Orlando developer Chuck Whittall said he's looking to Southern California for the inspiration and model to rebuild the struggling Orlando Fashion Square mall from the ground up.
"There's really two that come to mind," he told GrowthSpotter. "The first is Fashion Island at Newport Beach. The other is Irvine Spectrum Center. They're both open-air developments that combine shopping, restaurants and entertainment."
Both are owned by The Irvine Company, one of California's most established and respected land developers. Each center is decades old but has maintained its status as a shopping destination by mixing high-end retail, highly curated dining and entertainment options and integrating residential and hotel uses within the development. They attract 16-17 million visitors per year.
Whittall said his Unicorp National Developments is the right company to infuse life into a mall that's "quickly spiraling out of control." The best-case scenario would be to start over with a blank slate.
Whittall said he has a purchase agreement "for the underlying dirt" of the nearly 50-acre site on Colonial Drive. His deal differs from Tampa-based DeBartolo Development, which had been negotiating with The Bancorp, which holds the lease interest in the mall itself as part of a bankruptcy settlement with the former owner.
"Their contract lapsed," Whittall said. "They walked away from the deal because they couldn't put it together."
Whittall said he's now in discussions with The Bancorp. "What we're trying to do first is get the deal structured. Then we would start the land-planning part of it," he said. "If we're able to piece the puzzle together, it would close in the first or second quarter of next year. So there's a limited amount of time to figure it out, but I'm going to give it a good college try."
The success will be largely contingent on Whittall's ability to get buy-in from the mall's department store anchors: Macy's, J.C. Penney and Dillard's. None of the three owns its building, but they all have long-term leases in place. Whittall said destination centers like the one he envisions don't need department stores as anchors -- a high-end bowling alley, specialty grocer or food hall could attract just as many shoppers, he said.
"It's advantageous that they don't own the real estate," he said. "Retail has seen a lot of change and will continue to change. They need to adapt to the new type of development that's experiential and that gets people in the door. I think they would welcome the opportunity to stay and be a part of the new development."

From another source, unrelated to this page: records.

Relaxed surfaces of Hf (Imm2)

Miller indices refer to the conventional cell with roughly a = 3.2 Å, b = 30.0 Å, c = 16.6 Å. A slab's termination, or an adsorbate's site, needn't be the most stable one. Unless it was free, the lattice is the bulk crystal's, which may come from another functional.

A (053) slab (Hf102), relaxed in r2SCAN with the first 38 atoms held:
102
Lattice="3.1885 0 0 1.5943 60.9769 0 0 0 27.2987" pbc="T T F"
Hf 3.189 52.028 11.431
Hf 1.594 1.885 11.551
Hf 3.189 22.065 11.613
Hf 1.594 42.344 11.696
Hf 3.189 19.003 11.943
Hf 1.594 39.252 12.038
Hf 3.189 59.633 12.005
Hf 1.594 9.178 12.394
Hf 3.189 29.525 12.416
Hf 1.594 6.12 12.607
Hf 3.189 26.398 12.707
Hf 1.594 46.664 12.676
Hf 1.594 16.56 12.979
Hf 1.594 57.125 13.019
Hf 3.189 36.726 13.159
Hf 3.189 33.777 13.313
Hf 1.594 13.476 13.375
Hf 1.594 54.025 13.415
Hf 3.189 3.734 13.517
Hf 1.594 23.9 13.707
Hf 3.189 44.228 13.694
Hf 3.189 0.561 13.977
Hf 1.594 20.849 14.029
Hf 3.189 41.111 14.046
Hf 3.189 11.034 14.409
Hf 1.594 31.446 14.502
Hf 3.189 48.689 14.506
Hf 3.189 7.925 14.691
Hf 1.594 28.25 14.71
Hf 3.189 18.397 15.02
Hf 3.189 59.061 15.02
Hf 1.594 38.533 15.163
Hf 3.189 15.322 15.385
Hf 3.189 55.953 15.384
Hf 1.594 35.434 15.482
Hf 1.594 46.268 15.603
Hf 1.594 5.471 15.664
Hf 3.189 25.75 15.747
Hf 3.189 18.559 7.719
Hf 1.594 38.85 7.795
Hf 3.189 15.423 7.956
Hf 1.594 35.719 8
Hf 3.189 55.852 8.163
Hf 3.189 26.047 8.472
Hf 3.189 22.791 8.598
Hf 1.594 2.325 8.65
Hf 1.594 43.092 8.738
Hf 1.594 12.948 8.948
Hf 3.189 33.25 8.965
Hf 1.594 53.467 9.202
Hf 3.189 30.001 9.318
Hf 1.594 50.433 9.373
Hf 1.594 9.899 9.482
Hf 1.594 47.114 9.53
Hf 1.594 20.309 9.55
Hf 3.189 40.588 9.637
Hf 1.594 60.901 9.602
Hf 1.594 17.172 9.886
Hf 3.189 37.473 9.958
Hf 1.594 57.657 10.021
Hf 1.594 27.674 10.418
Hf 3.189 4.202 10.503
Hf 1.594 24.552 10.557
Hf 3.189 44.828 10.695
Hf 3.189 14.687 10.924
Hf 1.594 34.956 10.953
Hf 3.189 55.242 11.119
Hf 1.594 31.873 11.245
Hf 3.189 11.601 11.283
Hf 3.189 48.961 11.375
Hf 1.594 2.411 16.011
Hf 3.189 22.688 16.108
Hf 1.594 43.139 16.079
Hf 1.594 50.818 16.071
Hf 1.594 12.938 16.529
Hf 1.594 53.692 16.659
Hf 1.594 9.782 16.783
Hf 3.189 30.173 16.805
Hf 1.594 32.838 17.02
Hf 1.594 20.208 17.139
Hf 3.189 40.606 17.095
Hf 1.594 60.925 17.052
Hf 1.594 17.126 17.379
Hf 3.189 48.541 17.394
Hf 1.594 57.782 17.378
Hf 3.189 37.504 17.541
Hf 3.189 7.351 17.693
Hf 1.594 27.606 17.668
Hf 3.189 4.148 18.041
Hf 3.189 44.984 17.973
Hf 1.594 24.403 18.103
Hf 3.189 51.809 18.372
Hf 3.189 14.779 18.464
Hf 3.189 55.399 18.5
Hf 3.189 11.53 18.825
Hf 1.594 1.688 18.994
Hf 1.594 42.467 18.969
Hf 3.189 21.956 19.084
Hf 3.189 59.499 19.214
Hf 3.189 18.772 19.28
Hf 1.594 39.371 19.288
Hf 1.594 9.079 19.666

A (141) slab (Hf136), relaxed in r2SCAN with the first 55 atoms held:
136
Lattice="16.8291 0 0 -7.2063 16.2086 0 0 0 26.3225" pbc="T T F"
Hf 10.858 5.257 11.107
Hf 0.009 10.659 11.1
Hf 8.424 10.656 11.099
Hf 6.028 16.06 11.101
Hf -2.401 16.151 11.136
Hf 9.678 2.415 11.43
Hf -1.208 7.839 11.425
Hf 7.185 7.787 11.398
Hf 4.812 13.179 11.4
Hf -3.633 13.428 11.498
Hf 5.387 10.204 12.035
Hf 7.813 4.84 12.056
Hf -0.625 4.88 12.068
Hf -3.028 10.309 12.079
Hf 3.047 15.651 12.066
Hf -5.464 15.867 12.136
Hf 4.177 7.221 12.292
Hf 6.686 2.011 12.395
Hf 15.211 2.002 12.415
Hf 12.623 7.465 12.401
Hf 1.806 12.796 12.371
Hf 10.245 12.995 12.46
Hf 4.805 4.359 12.986
Hf 13.235 4.448 13.026
Hf 2.398 9.793 12.998
Hf 10.813 9.911 13.047
Hf 8.394 15.23 13.009
Hf 0.002 15.267 13.029
Hf 1.226 6.839 13.275
Hf 7.206 12.403 13.336
Hf 12.124 1.605 13.363
Hf 9.617 7.041 13.355
Hf -1.229 12.459 13.355
Hf 1.742 3.845 13.89
Hf 10.254 4.047 13.995
Hf -0.595 9.449 13.988
Hf 7.819 9.447 13.987
Hf -3.005 14.942 14.024
Hf 5.424 14.851 13.989
Hf 9.073 1.205 14.318
Hf -1.812 6.63 14.312
Hf 6.581 6.577 14.286
Hf 4.208 11.97 14.288
Hf -4.238 12.219 14.386
Hf 7.209 3.63 14.943
Hf 4.783 8.995 14.922
Hf -1.229 3.67 14.956
Hf -3.632 9.1 14.966
Hf 2.443 14.441 14.954
Hf -6.068 14.658 15.024
Hf 3.573 6.011 15.18
Hf 6.082 0.801 15.283
Hf 14.606 0.793 15.303
Hf 12.019 6.255 15.289
Hf 1.202 11.587 15.259
Hf 13.336 4.093 7.834
Hf 2.427 9.337 7.824
Hf 10.888 9.536 7.847
Hf 0.068 14.884 7.798
Hf 8.542 14.978 7.841
Hf 13.719 0.967 8.341
Hf 2.889 6.41 8.325
Hf 11.301 6.38 8.34
Hf 0.471 11.741 8.333
Hf 8.894 11.768 8.347
Hf 5.431 0.905 8.396
Hf 10.314 3.546 8.623
Hf -0.614 8.96 8.583
Hf 7.858 8.95 8.572
Hf 5.472 14.353 8.567
Hf -3.021 14.493 8.66
Hf 10.878 0.49 9.214
Hf 8.467 5.912 9.249
Hf 6.046 11.283 9.214
Hf -2.379 11.359 9.238
Hf 2.449 0.621 9.324
Hf -0.067 6.05 9.279
Hf -1.229 3.217 9.499
Hf 4.718 8.513 9.472
Hf -3.703 8.653 9.541
Hf 2.329 13.964 9.494
Hf 7.265 3.122 9.642
Hf -6.062 14.173 9.626
Hf 5.419 5.59 10.107
Hf 3.028 11.027 10.14
Hf 7.898 0.271 10.15
Hf 16.244 0.299 10.245
Hf 13.875 5.696 10.18
Hf 11.454 11.156 10.198
Hf 7.806 13.627 10.4
Hf -0.657 13.658 10.433
Hf 12.689 2.82 10.457
Hf 1.762 8.119 10.476
Hf 10.198 8.259 10.455
Hf 2.343 5.055 10.932
Hf 0.56 1.308 14.748
Hf 9.659 11.764 15.32
Hf 4.223 3.161 15.802
Hf 1.81 8.552 15.893
Hf -0.554 14.025 15.92
Hf 12.67 3.217 15.979
Hf 10.226 8.704 15.968
Hf 7.764 14.003 15.95
Hf 11.412 0.372 16.245
Hf 0.607 5.562 16.225
Hf 8.978 5.799 16.195
Hf -1.853 11.197 16.229
Hf 6.553 11.166 16.21
Hf 3.037 0.387 16.404
Hf -1.077 8.216 16.837
Hf 9.733 2.867 16.91
Hf 7.3 8.252 16.871
Hf 4.861 13.641 16.886
Hf -3.495 13.755 16.905
Hf 5.975 5.527 17.124
Hf 3.569 10.89 17.108
Hf 8.414 0.156 17.175
Hf -2.442 5.549 17.183
Hf -4.852 11.043 17.209
Hf 15.178 2.54 17.59
Hf 6.538 2.515 17.677
Hf 4.169 7.829 17.719
Hf 12.608 7.956 17.79
Hf 1.779 13.277 17.765
Hf 10.124 13.474 17.826
Hf 3.179 5.054 17.971
Hf 0.746 10.45 18.016
Hf -1.647 15.839 18.034
Hf 6.824 15.9 17.985
Hf 11.543 5.154 18.053
Hf 9.143 10.617 18.053
Hf 1.182 7.266 18.493
Hf -1.219 12.814 18.548
Hf 12.1 1.96 18.575
Hf 9.56 7.397 18.554
Hf 7.125 12.81 18.562

A (091) slab (Hf136), relaxed in r2SCAN with the first 49 atoms held:
136
Lattice="3.1885 0 0 1.5943 75.8473 0 0 0 27.8994" pbc="T T F"
Hf 1.594 14.167 11.747
Hf 3.189 39.445 11.846
Hf 3.189 52.529 11.906
Hf 1.594 64.678 11.894
Hf 3.189 1.953 11.961
Hf 3.189 16.851 12.372
Hf 1.594 42.114 12.353
Hf 1.594 55.233 12.428
Hf 3.189 67.42 12.388
Hf 1.594 4.649 12.525
Hf 1.594 19.586 12.941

The Irvine Spectrum, one of Whittall's inspirations, replaced a former Macy's anchor with 30 new merchants as part of a just-completed $200 million expansion. A Virtual Reality gaming center moved into a former Red Robin location.

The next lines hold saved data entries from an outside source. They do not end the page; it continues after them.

Relaxed structures from a DFT study of P at the coincidence interface of Ru(0001) with Si-terminated 3C-SiC(111)

They can include metastable forms and reference structures, such as a clean host or a free molecule. Learned potentials proposed many of the starting structures, and made any amorphous part.

A periodic cell (C36PRu83Si36), relaxed in r2SCAN with the first 30 atoms held:
156
Lattice="8.1126 4.6838 0 -8.1126 4.6838 0 0 0 25.0647" pbc="T T T"
Si 0.049 0.054 21.236
Si -2.673 1.611 21.236
Si 2.736 1.611 21.236
Si -5.365 3.158 21.236
Si 0.044 3.159 21.236
Si 5.453 3.158 21.236
Si -2.655 4.737 21.236
Si 2.754 4.737 21.236
Si 0.032 6.295 21.236
C 0.943 1.608 21.711
C -1.761 6.291 21.711
C 3.647 6.291 21.711
C -1.761 3.169 21.886
C 3.648 3.169 21.886
C -4.466 4.73 21.921
C 0.943 4.73 21.921
C 6.351 4.73 21.921
C 0.943 7.853 21.886
Ru -1.768 1.61 23.75
Ru 0.943 1.608 23.803
Ru -5.817 3.943 23.75
Ru -0.408 3.943 23.75
Ru 5 3.943 23.75
Ru -3.108 3.953 23.75
Ru 2.301 3.953 23.75
Ru -4.472 6.295 23.75
Ru -1.761 6.291 23.803
Ru 0.937 6.294 23.75
Ru 3.647 6.291 23.803
Ru -0.404 8.637 23.75
Ru -3.104 2.396 0.763
Ru -0.418 2.392 0.76
Ru 2.304 2.396 0.76
Ru -7.167 4.721 0.76
Ru -4.465 4.732 0.767
Ru -1.758 4.72 0.762
Ru 0.943 4.73 0.767
Ru 3.65 4.719 0.763
Ru 6.352 4.731 0.767
Ru -3.123 7.076 0.762
Ru -0.4 7.08 0.762
Ru 2.285 7.076 0.763
Ru -1.761 1.606 2.88
Ru 0.944 1.608 2.911
Ru 5.002 3.949 2.881
Ru -5.815 3.95 2.881
Ru -3.113 3.953 2.881
Ru -0.408 3.95 2.885
Ru 2.294 3.953 2.88
Ru -4.465 6.291 2.884
Ru -1.76 6.292 2.897
Ru 0.942 6.291 2.881
Ru 3.648 6.292 2.897
Ru -0.41 8.636 2.883
Ru -3.115 2.393 5.02
Ru -0.417 2.395 5.016
Ru 2.304 2.394 5.015
Ru -7.17 4.72 5.016
Ru -4.462 4.73 5.035
Ru -1.763 4.733 5.023
Ru 0.942 4.735 5.035
Ru 3.652 4.73 5.02
Ru 6.349 4.729 5.035
Ru -3.11 7.073 5.022
Ru -0.411 7.071 5.022
Ru 2.293 7.07 5.021
Ru -1.775 1.596 7.141
Ru 0.944 1.609 7.131
Ru -5.796 3.946 7.141
Ru -0.412 3.968 7.149
Ru 2.292 3.97 7.14
Ru -4.448 6.29 7.148
Ru -0.421 8.622 7.148
Ru 5.003 3.947 7.178
Ru -3.109 3.954 7.177
Ru -1.761 6.293 7.188
Ru 0.939 6.295 7.177
Ru 3.648 6.292 7.168
Ru -0.424 2.385 9.186
Ru 2.298 2.407 9.186
Ru -7.157 4.72 9.186
Ru -3.124 2.397 9.276
Ru -4.466 4.743 9.28
Ru -1.741 4.731 9.314
Ru 0.937 4.726 9.28
Ru 3.659 4.737 9.277
Ru 6.364 4.73 9.281
Ru -3.123 7.058 9.315
Ru -0.418 7.091 9.313
Ru 2.295 7.062 9.276
P 0.944 1.608 11.111
Ru -1.862 1.625 11.347
Ru -5.777 3.855 11.347
Ru 2.359 4.032 11.348
Ru -0.29 3.729 11.384
Ru 5.048 3.891 11.361
Ru -3.084 4.023 11.361
Ru -4.717 6.303 11.384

While the mall has stagnated, the area around it has seen significant new investment. Multifamily developer The Cornerstone Group is building a 361-unit luxury apartment complex just north of the mall and recently acquired a pair of office buildings on the 3600 block of Maguire Boulevard.
New York-based REIT Seritage Growth Properties has lured new restaurants -- Longhorn Steaks, Mission BBQ and Olive Garden -- to its adjacent 18-acre property.
Construction was halted on a new Orchard Supply Hardware store on the former Sears pad, but the new $20 million Floor & Decor store opened last month. Whittall said he'd like to acquire both and figure out a way to work them into his master plan.
"We would love to acquire all that interest from Seritage and figure out what to do with it," he said. "We think this is an opportunity to elevate the whole area. It's a 50-acre piece of urban infill area in the heart of Central Florida. Opportunities like that don't exist."